If you’re hoping to compete here in beautiful Thailand, you are in luck because currently there are three separate annual events that offer a great introduction to the sport of adventure racing.
- Bangkok Challenge
- The Outdoor Unlimited River Kwai Trophy
- Sheraton Krabi Trophy (Win a fully-paid sponsorship for your team, click here for details)
Don’t let the 3 most common excuses for not joining an adventure race hold you back:
#1. I’m not sure if I can do it on my own – Arguably, the popularity of the sport rests upon its emphasis of two and four-person teams facing and overcoming challenges as a team.
#2. I’m not a super athlete so I’m never going to win – In a supportive and interdependent team environment the focus is on the successful completion of tasks rather than on crossing the finish line. Every new task in and of itself is a finish line of sorts. As each new task in an adventure race is completed a team not only learns and adapts to its strengths and weaknesses, but also gains confidence that can be carried into the next event.
#3. I’m too old or too young to compete – Adventure racing is a challenge at any stage of your life. Every age group in both male and female categories are well represented at most adventure races.
Win a fully-paid sponsorship for your team to the Sheraton Krabi Trophy Adventure Race on Saturday September 21, 2013. Click here for details on how your team of 2 can have the chance to win a prize sponsorship package worth over 12,000 THB.
If you’re planning to compete in your first ever adventure race, preparation is key.

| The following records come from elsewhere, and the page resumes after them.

Task: estimate the r²SCAN result for cubic yttrium oxide in Ia-3, No. 206.
Answer: net spin moment 0.0 μB per atom

Task: estimate the r²SCAN result for Sr8ScHfV6O24 in Pm-3m.
Answer: volume per atom 12 A^3/atom

Q: What does r²SCAN+rVV10 give for HfSn$_2$O$_6$ in Pbcn, No. 60?
A: The E$_{form}$ is -2.6 eV per atom.

Q: What does r²SCAN+rVV10 give for HgGeSb$_2$ in I-42d, No. 122?
A: The theoretical density is 6.92 g/cm^3, the formation energy with respect to competing phases is 97 meV per atom, the E$_{coh}$ per atom is 2.50 eV per atom and the density of states at the Fermi energy is 0.02 per eV per atom.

Here are four great tips to help you plan for your first adventure race:
#1. Match your level of training with your race goals
Every person who lines up for the start of an adventure race has some kind of goal in mind. For many racers, just making it to the finish line (and avoiding the cut off times) will make their day a success. For others, their goal may be to improve on last year’s performance. For a few, the goal will be a top three finish. Regardless of what your goals are, now is the time to decide on them and set up a training plan to achieve them. The amount of time and effort you put into training for an adventure race depends on whether you’re just trying to finish or hoping to be competitive.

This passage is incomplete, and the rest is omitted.